Re: [PATCH v4] xfs: Fix agi&agf ABBA deadlock when performing rename with RENAME_WHITEOUT flag

kaixuxia <xiakaixu1987@xxxxxxxxx> · Thu, 22 Aug 2019 13:45:48 +0800



On 2019/8/22 13:01, Dave Chinner wrote:
> On Thu, Aug 22, 2019 at 12:33:23PM +0800, kaixuxia wrote:
>> When performing rename operation with RENAME_WHITEOUT flag, we will
>> hold AGF lock to allocate or free extents in manipulating the dirents
>> firstly, and then doing the xfs_iunlink_remove() call last to hold
>> AGI lock to modify the tmpfile info, so we the lock order AGI->AGF.
>>
>> The big problem here is that we have an ordering constraint on AGF
>> and AGI locking - inode allocation locks the AGI, then can allocate
>> a new extent for new inodes, locking the AGF after the AGI. Hence
>> the ordering that is imposed by other parts of the code is AGI before
>> AGF. So we get the ABBA agi&agf deadlock here.
> 
> 'So we get an ABBA deadlock between the AGI and AGF here."
> 
> Can you also change the subject line to "AGI and AGF" instead of
> "agi&agf" which isn't easily searchable? e.g. "xfs: fix ABBA
> deadlock between AGI and AGF in rename()".

OK , will follow it.
> 
>>  	/*
>> -	 * Set up the target.
>> +	 * Check for expected errors before we dirty the transaction
>> +	 * so we can return an error without a transaction abort.
>>  	 */
>> -	if (target_ip == NULL) {
>> +	if (!target_ip && !spaceres) {
>>  		/*
>>  		 * If there's no space reservation, check the entry will
>>  		 * fit before actually inserting it.
>>  		 */
>> -		if (!spaceres) {
>> -			error = xfs_dir_canenter(tp, target_dp, target_name);
>> -			if (error)
>> -				goto out_trans_cancel;
>> -		}
>> +		error = xfs_dir_canenter(tp, target_dp, target_name);
>> +		if (error)
>> +			goto out_trans_cancel;
>> +	} else if (target_ip && S_ISDIR(VFS_I(target_ip)->i_mode) &&
>> +		  (!(xfs_dir_isempty(target_ip)) ||
>> +		  (VFS_I(target_ip)->i_nlink > 2))) {
>> +		/*
>> +		 * If target exists and it's a directory, check that whether
>> +		 * it can be destroyed.
>> +		 */
>> +		error = -EEXIST;
>> +		goto out_trans_cancel;
>> +	}
> 
> I do think this would be better left separate if statements like
> this:
> 
> 	if (!target_ip) {
> 		/*
> 		 * If there's no space reservation, check the entry will
> 		 * fit before actually inserting it.
> 		 */
> 		if (!spaceres) {
> 			error = xfs_dir_canenter(tp, target_dp, target_name);
> 			if (error)

■ **Work required**
In the email thread on the xfs rename() deadlock patch, what reason is given for changing "agi&agf" in the subject line?

■ **Information given**

Simulation summary

crystal & case & method & remark & reacting Mo-N distance at the transition state [Å] & reacting Mo-C distance at the transition state [Å] \\
\hline
amorphous Si3N4 film surface with NH2 and NH site densities of 4.3 and 4.3 nm⁻², respectively & reaction Mo(CO)6 → Mo(CO)5* + CO at a full inhibitor layer of 1,2,4-triazole (bound by triazole + NH2* → C2H2N3* + NH3; 3.4 per nm²), less one molecule per cell,, 1.16 nm² of surface per supercell & r2SCAN+rVV10 & one patch of a glass that a learned potential made; the slab has a lower form & 3.11 & 2.96 \\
* orthorhombic Mg$_3$Au$_2$Zn$_2$ (space group #65): r2SCAN meta-GGA unscreened plasma energy of the conduction electrons 7.40 eV, minimum Drude plasma frequency over polarization directions 6.07 eV, position of the lowest plasmon resonance 10.48 eV, −ε$_1$/ε$_2$ at 633 nm 1.4, percentage of solar radiation absorbed by an opaque slab 18 %, fraction of daylight transmitted by a 10-nm-thick film 23 %
* tetragonal La$_2$Pt$_3$CuGe$_4$ (space group #115): r2SCAN meta-GGA number of 3d electrons per copper atom in filled states 9.7, centre of gravity of the occupied Cu 3d states with respect to the Fermi energy -3.11 eV, number of 4s electrons per germanium atom in filled states 1.4, centre of gravity of the occupied Ge 4s states with respect to the Fermi energy -9.02 eV, number of 4p electrons per germanium atom in filled states 2.8, centre of gravity of the occupied Ge 4p states with respect to the Fermi energy -3.52 eV
* Mg3Zn11 (space group Immm): r2SCAN meta-GGA calculated VBM–CBM gap 0.00 eV
* rhombohedral Sr$_4$Zn$_2$Ga (space group #166): r2SCAN meta-GGA Sr–Ga nearest-neighbor distance 3.33 Å, Sr–Zn nearest-neighbor distance 3.33 Å
* BaScMgPt2 (space group I-4m2): r2SCAN meta-GGA average Bader volume per Ba atom 26.0 Å^3, average Bader volume per Sc atom 12.4 Å^3, average Bader volume per Mg atom 6.9 Å^3, average Bader volume per Pt atom 36.1 Å^3
* monoclinic Y$_6$Cu$_2$C (space group #14): r2SCAN meta-GGA saturation magnetisation μ_0M_s 0.045 T, spin polarization of the density of states at the Fermi level 1 %
* orthorhombic CaMg$_2$Pt (space group #62): r2SCAN meta-GGA number of 5d electrons per platinum atom in filled states 9.5, centre of gravity of the occupied Pt 5d states with respect to the Fermi energy -3.26 eV
* monoclinic PtSi$_2$ (space group #12): r2SCAN meta-GGA cell volume per atom 15.7 Å³/atom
At the PBE0-D3(BJ) level, the gas-phase reaction Ga(triaz)3 → Ga(triaz)2 + triaz (triaz: 1,3-diisopropyltriazenido) shows a d_min(Ga-N) to the leaving ligand in the reactant of 2.073 Å, a r_max(Ga–N), leaving ligand, reactant of 2.079 Å, a total Wiberg-Mayer bond order to the leaving ligand of 0.96, a q_Bader(leaving ligand) in the reactant of -0.61 e and an electronic dissociation energy to unrelaxed fragments of 400 kJ/mol. At the PBE0-D3(BJ) level, the gas-phase reaction Ga(triaz) → Ga + triaz (triaz: 1,3-diisopropyltriazenido) shows a d_min(Ga-N) to the leaving ligand in the reactant of 2.150 Å, a r_max(Ga–N), leaving ligand, reactant of 2.157 Å, a total Wiberg-Mayer bond order to the leaving ligand of 1.09, a q_Bader(leaving ligand) in the reactant of -0.65 e and an electronic dissociation energy to unrelaxed fragments of 358 kJ/mol. According to PBE0-D3(BJ), the gas-phase reaction GaCl2(Me-amd) → GaCl2 + Me-amd (Me-amd: N,N'-dimethylacetamidinato) has a d_min(Ga-N) to the leaving ligand in the reactant of 1.962 Å, a r_max(Ga–N), leaving ligand, reactant of 1.965 Å, a total Wiberg-Mayer bond order to the leaving ligand of 1.08, a q_Bader(leaving ligand) in the reactant of -0.47 e and an electronic dissociation energy to unrelaxed fragments of 434 kJ/mol. According to PBE0-D3(BJ), the gas-phase reaction Ga(iPr-amd) → Ga + iPr-amd (iPr-amd: N,N'-diisopropylacetamidinato) has a d_min(Ga-N) to the leaving ligand in the reactant of 2.122 Å, a r_max(Ga–N), leaving ligand, reactant of 2.131 Å, a total Wiberg-Mayer bond order to the leaving ligand of 1.07, a q_Bader(leaving ligand) in the reactant of -0.63 e and an electronic dissociation energy to unrelaxed fragments of 388 kJ/mol.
First-principles data

optB86b-vdW gives Ta2Nb2CN in P3m1 (+2% biaxial strain in the (0001) plane, other dimensions held) a density of states within about 0.2 eV of the Fermi level of 0.405 states/eV per atom, an energy relative to the unstrained cell of 18.46 meV/atom and a mean in-plane stress, positive in tension of 10.63 GPa. HSE06 gives B1 Si1 in R3m a density of states within about 0.2 eV of the Fermi level of 0.193 states/eV per atom and a mean Fermi velocity of 14.28 10⁵ m/s. r2SCAN+SOC gives In1 V2 in I4/mmm ((001) in-plane biaxial strain of -3%) a density of states within about 0.2 eV of the Fermi level of 0.600 states/eV per atom, a mean Fermi velocity of 4.014 10⁵ m/s, an energy relative to the unstrained cell of 26.75 meV/atom and a mean in-plane stress, positive in tension of -9.251 GPa. HSEsol+SOC gives rutile WO2 ((100) in-plane biaxial strain of -1%) a density of states within about 0.2 eV of the Fermi level of 0.160 states/eV per atom. PBEsol+SOC predicts that Mo1 Nb1 Pd1 in P4/nmm ((001) in-plane biaxial strain of +2%) has a density of states within about 0.2 eV of the Fermi level of 0.736 states/eV per atom. HSE06 predicts that Co1 La1 P1 in I4_1md ((001) in-plane biaxial strain of -0.8%) has a density of states within about 0.2 eV of the Fermi level of 0.482 states/eV per atom, an energy relative to the unstrained cell of 1.679 meV/atom and a mean in-plane stress, positive in tension of -1.659 GPa. HSE06 gives Cu1 La2 Pt1 Zn4 in Amm2 a density of states within about 0.2 eV of the Fermi level of 0.339 states/eV per atom. PBEsol predicts that Pt2Cu2AsPS4 in Cm (at 8 GPa) has a density of states within about 0.2 eV of the Fermi level of 0.056 states/eV per atom. HSE06 predicts that Mg1 P1 Pt5 in P4/mmm has a density of states within about 0.2 eV of the Fermi level of 0.297 states/eV per atom. PBEsol gives Ag1 Al1 in P4/mmm a density of states within about 0.2 eV of the Fermi level of 0.362 states/eV per atom, a mean Fermi velocity of 9.803 10⁵ m/s, a Drude plasma energy (mean over directions) of 8.339 eV, a Drude plasma energy (in the basal plane) of 8.269 eV, a Drude plasma energy (along c) of 8.477 eV and a resistivity times mean free path, ρλ (mean over directions) of 8.069 10⁻¹⁶ Ω m². r²SCAN gives MgNiP in I4/mmm a density of states within about 0.2 eV of the Fermi level of 0.232 states/eV per atom, a Drude plasma energy (mean over directions) of 3.961 eV, a Drude plasma energy (in the basal plane) of 4.495 eV, a Drude plasma energy (along c) of 2.580 eV, a resistivity times mean free path, ρλ (mean over directions) of 20.58 10⁻¹⁶ Ω m² and a resistivity times mean free path, ρλ (in the basal plane) of 16.49 10⁻¹⁶ Ω m². PBEsol predicts that Zr2MoCu in P4/mmm (on the lattice of Zr2MoAu) has a density of states within about 0.2 eV of the Fermi level of 0.958 states/eV per atom and a mean Fermi velocity of 3.500 10⁵ m/s.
First-principles data

With r2SCAN+D4+SOC, we obtain for Cs3RbAu2P2 (Pm) a V/N of 33.7 A^3/atom. In experiments on ZnGeP2 (I-42d), the volume is 20.05 Å³/atom (diffraction). Calculations on chalcopyrite-type ZnGeP2 with DFT-LDA yield a V/N of 19.4 A^3/atom. With BEEF-vdW, we obtain for half-Heusler ScPtSb a V/N of 22.0 A^3/atom. With DFT (PBEsol), we obtain for Pb3Sn2S3Se2 (R3m) a V/N of 25.9 A^3/atom.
First-principles data

Within r2SCAN meta-GGA, O4 Pt1 Sn1 (P2/m, no. 10) is found to have a K$_0$ of 209 GPa.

1. bixbyite In2O3 (Ia-3), N on O's site next to Si on In's site, charge +1, spin 1/2, on the In site with 6 O at a mean 2.19 Å, about C1 symmetry, nucleus: In with 1 N at 2.08 Å and 5 O at 2.16 to 2.48 Å, 2.08 Å from the atom with the most spin: DD-PBE0 on HSE06 geometries (remark: this charge is never the stable one) e²Qq/h of ¹¹⁵In -285 MHz, local spin population from Voronoi analysis -0.009 electrons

PBE0-D3(BJ)//ωB97X-D3(BJ) gives the homogeneous gas-phase silylation step AlH(CH3)2 + SiH2Cl2 → Al(SiHCl2)(CH3)2 + H2 (remark: not checked against measurements) a reaction enthalpy at 298 K of -3.6 kJ/mol.

ωB97M(2)//PBE0-D3(BJ) predicts that the gas-phase reaction AlH2(NHMe) → AlH3 + HN=CH2 (remark: not checked against measurements) has a reaction enthalpy at 298 K of 205.1 kJ/mol.

PW6B95-D3(BJ)//ωB97X-D3(BJ) predicts that the gas-phase oxidative addition Pt(acac)2 + Si2H6 → Pt(SiH3)2(acac)2 (acac: acetylacetonate) (remark: the same calculation in ωB97M-V missed its lab check on transition metals' reaction enthalpies) has a reaction enthalpy at 298 K of -77.1 kJ/mol.

PBE0-D3(BJ)//ωB97X-D3(BJ) predicts that the vapor-phase exchange reaction of RhCl(PF3)2 with SiH3N(CH3)2 yielding Rh(N(CH3)2)(PF3)2 and SiH3Cl (remark: not checked against measurements) has a reaction enthalpy at 298 K of 20.8 kJ/mol.

CCSD(T)//PBE0-D3(BJ) predicts that the gas-phase reaction SbH2(NEtMe) → SbH3 + MeN=CHMe (remark: not checked against measurements) has a reaction enthalpy at 298 K of 52.1 kJ/mol.

ωB97M-V//ωB97X-D3(BJ) gives the gas-phase protolysis SiH2I2 + N2H4 → SiHI2NHNH2 + H2 a reaction enthalpy at 298 K of -60.4 kJ/mol, a Gibbs energy of reaction at 100 °C and 1 bar of -46.6 kJ/mol, a Gibbs energy of reaction at 200 °C and 1 bar of -42.9 kJ/mol, a Gibbs energy of reaction at 300 °C and 1 bar of -39.5 kJ/mol and a Gibbs energy of reaction at 400 °C and 1 bar of -36.2 kJ/mol.

r2SCAN-D4//ωB97X-D3(BJ) predicts that the abstraction reaction AlH(CH3)2 + Cl → AlH(CH2)(CH3) + HCl in the gas phase has a reaction enthalpy at 298 K of -34.1 kJ/mol.

ωB97M-V//ωB97X-D3(BJ) gives the gas-phase ligand exchange Pt(MeCp)(CH3)3 + AlCl3 → Pt(MeCp)(CH3)2Cl + Al(CH3)Cl2 (remark: not checked against measurements) a reaction enthalpy at 298 K of 62.8 kJ/mol, a Gibbs energy of reaction at 100 °C and 1 bar of 58.7 kJ/mol, a Gibbs energy of reaction at 200 °C and 1 bar of 57.5 kJ/mol, a Gibbs energy of reaction at 300 °C and 1 bar of 56.3 kJ/mol and a Gibbs energy of reaction at 400 °C and 1 bar of 55.0 kJ/mol.

rev-vdW-DF2//PBE0-D3(BJ) predicts that the gas-phase reaction SiH3OCH(CH3)2 → SiH2OCH(CH3)2 + H (remark: not checked against measurements) has a reaction enthalpy at 298 K of 371.8 kJ/mol.

PBE0-D3(BJ) predicts that the gas-phase reaction Nb(NMe2)5 + HF → NbF(NMe2)4 + HNMe2 (remark: not checked against measurements) has a reaction enthalpy at 298 K of -104.4 kJ/mol and a reaction entropy at 298 K and 1 bar of 52 J/(mol K).

ωB97M(2)//PBE0-D3(BJ) gives the gas-phase reaction MoCpEt(CO)3 + H2 → MoCpH(CO)3 + C2H6 (remark: not checked against measurements) a reaction enthalpy at 298 K of -89.1 kJ/mol.

ωB97M-V//ωB97X-D3(BJ) predicts that the gas-phase abstraction Ir(acac)(CO)2 + H → Ir(CH3C(O)CHC(CH2)O)(CO)2 + H2 (acac: acetylacetonate) (remark: this method missed its lab check on transition metals' reaction enthalpies) has a reaction enthalpy at 298 K of -36.2 kJ/mol, a Gibbs energy of reaction at 100 °C and 1 bar of -43.2 kJ/mol, a Gibbs energy of reaction at 200 °C and 1 bar of -45.6 kJ/mol, a Gibbs energy of reaction at 300 °C and 1 bar of -48.2 kJ/mol and a Gibbs energy of reaction at 400 °C and 1 bar of -50.8 kJ/mol.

DFT results

| formula | space group | case | theory | result | experiment |
|---|---|---|---|---|---|
| Cs2AgSbBr6 (cesium silver antimony bromide) | P4/mmm | pressure: 6 GPa | SCAN | density of states N(E) averaged over approximately E_F ± 0.2 eV 0.122 states/eV per atom | - |
| LaRh2Ge2 | I4/mmm | - | DFT-LDA | density of states N(E) averaged over approximately E_F ± 0.2 eV 0.534 states/eV per atom | - |
| Co3NiPt4 | Im-3m | in the Co3NiFe4 lattice | DFT (PBE) | density of states N(E) averaged over approximately E_F ± 0.2 eV 1.900 states/eV per atom; spin polarization near the Fermi level -46.93 %; largest atomic spin magnetic moment 1.436 μ_B | - |
| RhCu2Al3 | Fmm2 | - | r2SCAN meta-GGA | density of states N(E) averaged over approximately E_F ± 0.2 eV 0.356 states/eV per atom | - |
| VCo2Al | Fm-3m | - | WC | density of states N(E) averaged over approximately E_F ± 0.2 eV 0.520 states/eV per atom; average Fermi velocity 2.399 10⁵ m/s; spin polarization near the Fermi level 85.62 %; largest atomic spin magnetic moment 0.890 μ_B | ordered moment = 0.92 μB (for Co) |
| Mn3BN3 | P4/mmm | - | r2SCAN meta-GGA | density of states N(E) averaged over approximately E_F ± 0.2 eV 0.318 states/eV per atom; spin polarization near the Fermi level 50.41 %; largest atomic spin magnetic moment 3.749 μ_B | - |
| hcp thallium metal | - | -1% isotropic strain within the (0001) plane | PW91 | density of states N(E) averaged over approximately E_F ± 0.2 eV 0.438 states/eV per atom; average Fermi velocity 10.96 10⁵ m/s; half-trace of the in-plane stress tensor (compression negative) -0.519 GPa | - |
| Sr2RuNbO6 | P4/mmm | pressure: 1.5 GPa | revPBE | density of states N(E) averaged over approximately E_F ± 0.2 eV 0.286 states/eV per atom; largest atomic spin magnetic moment 0.000 μ_B | - |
Simulation summary

tetragonal CaF6LiPd (#102) | r2SCAN | magnetic moment on the palladium atom: 0.61 μ_B
rhombohedral ClLi4N (#166) | HSE06 | calculated direct band gap: 3.04 eV | calculated Eg^SOC: 2.83 eV
monoclinic C11H20N2O2 (#7) | r2SCAN+rVV10 | ⟨q_Bader⟩(C): 0.37 e | ⟨q_Bader⟩(H): 0.06 e | ⟨q_Bader⟩(O): -1.27 e | ⟨q_Bader⟩(N): -1.33 e
hexagonal GaMgPr (#189) | r2SCAN | 11 component of the elastic stiffness tensor in Voigt notation: 101 GPa | 12 component of the elastic stiffness tensor in Voigt notation: 29.5 GPa | 13 component of the elastic stiffness tensor in Voigt notation: 39.1 GPa | 33 component of the elastic stiffness tensor in Voigt notation: 100 GPa | 44 component of the elastic stiffness tensor in Voigt notation: 57.5 GPa
monoclinic C7H12Cl6N6O6 (#5) | r2SCAN+rVV10 | C 2p orbital occupancy per atom: 1.9 | centre of gravity of the occupied C 2p states with respect to the top of the valence band: -6.31 eV | H 1s orbital occupancy per atom: 0.5 | centre of gravity of the occupied H 1s states with respect to the top of the valence band: -7.39 eV | O 2p orbital occupancy per atom: 4.8 | centre of gravity of the occupied O 2p states with respect to the top of the valence band: -3.00 eV
cubic Ni5PdSe8 (#216) | r2SCAN | shortest Ni–Se distance: 2.33 Å | shortest Pd–Se distance: 2.41 Å
AgIn2 (I41/amd) | r2SCAN | cell volume per atom: 22.5 Å^3/atom; vs experimental value: AgIn2 (I4/mcm): volume 22.17 Å³/atom (diffraction)
monoclinic CeNa3Pa2Te6 (#12) | r2SCAN+rVV10 | partial DOS of Ce 5d states at EF per eV and Ce atom: 0.52 | partial DOS of Ce 4f states at EF per eV and Ce atom: 0.87 | partial DOS of Pa 6d states at EF per eV and Pa atom: 0.51 | partial DOS of Pa 5f states at EF per eV and Pa atom: 2.10 | partial DOS of Te 5s states at EF per eV and Te atom: 0.004 | partial DOS of Te 5p states at EF per eV and Te atom: 0.065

Calculated properties

| formula | symmetry | theory | result |
|---|---|---|---|
| K4LiPu3O8 | #166 | DFT-r2SCAN | formation energy -2.61 eV per atom |
| Na(O2)F2 | #2 | r2SCAN+rVV10 | mean electron effective mass 2.80 electron masses |
| Rb4LaCe3S8 | #166 | r2SCAN+rVV10 | mean Bader charge (Rb) 0.80 e; mean Bader charge (La) 1.92 e; mean Bader charge (Ce) 1.89 e; mean Bader charge (S) -1.35 e |
| Y3Bi2S | #164 | r2SCAN+rVV10 | states at the Fermi level 0.30 per eV per atom |
| cesium tetrafluoroarsenate(III) (CsAsF4) | #4 | DFT-HSE06 | calculated band gap 6.22 eV |
| HfZrCSe | #187 | DFT-r2SCAN | interband ε2 (0.5 eV) 38; interband ε2 (0.75 eV) 32; interband ε2 (1 eV) 32; interband ε2 (1.25 eV) 28; interband ε2 (1.5 eV) 23; interband ε2 (2 eV) 12 |
| 6H-A phase of Ba3NiSb2O9 | - | DFT-HSE06 | calculated band gap 4.38 eV |
| CaZn | #62 | DFT-r2SCAN | resistivity times mean free path along worst axis 23.1 ×10⁻¹⁶ Ω m² |
| LaPt2In7 | #139 | DFT-r2SCAN | nearest neighbours (Pt–In) 2.74 Å; nearest neighbours (La–In) 3.30 Å |
| Ti2Cr3Si4 | #14 | DFT-r2SCAN | field gradient Vzz (Ti) 0.57 ×10²¹ V/m²; field gradient's asymmetry (Ti) 0.57; quadrupole coupling size (Ti) 3.42 MHz; highest NQR line (Ti) 0.708 MHz |
| miassite (Rh17S15) | - | DFT-r2SCAN | mean Bader basin volume (Rh) 15.3 Å³; mean Bader basin volume (S) 15.4 Å³ |
| Rb2PuHfTe4 | #10 | r2SCAN+rVV10 | net magnetic moment 0.00 μB per atom |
Simulation summary

Within HSE06, tetragonal lead titanate (space group P4mm) is found to have a calculated band-gap energy of 3.21 eV.

Zn2SiGeSe6 (space group R3) (+1.5% uniaxial strain along [0001]) was studied in DD-r2SCANH, where its calculated band-gap energy equals 1.07 eV.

■ **Written answer**
It isn't easily searchable.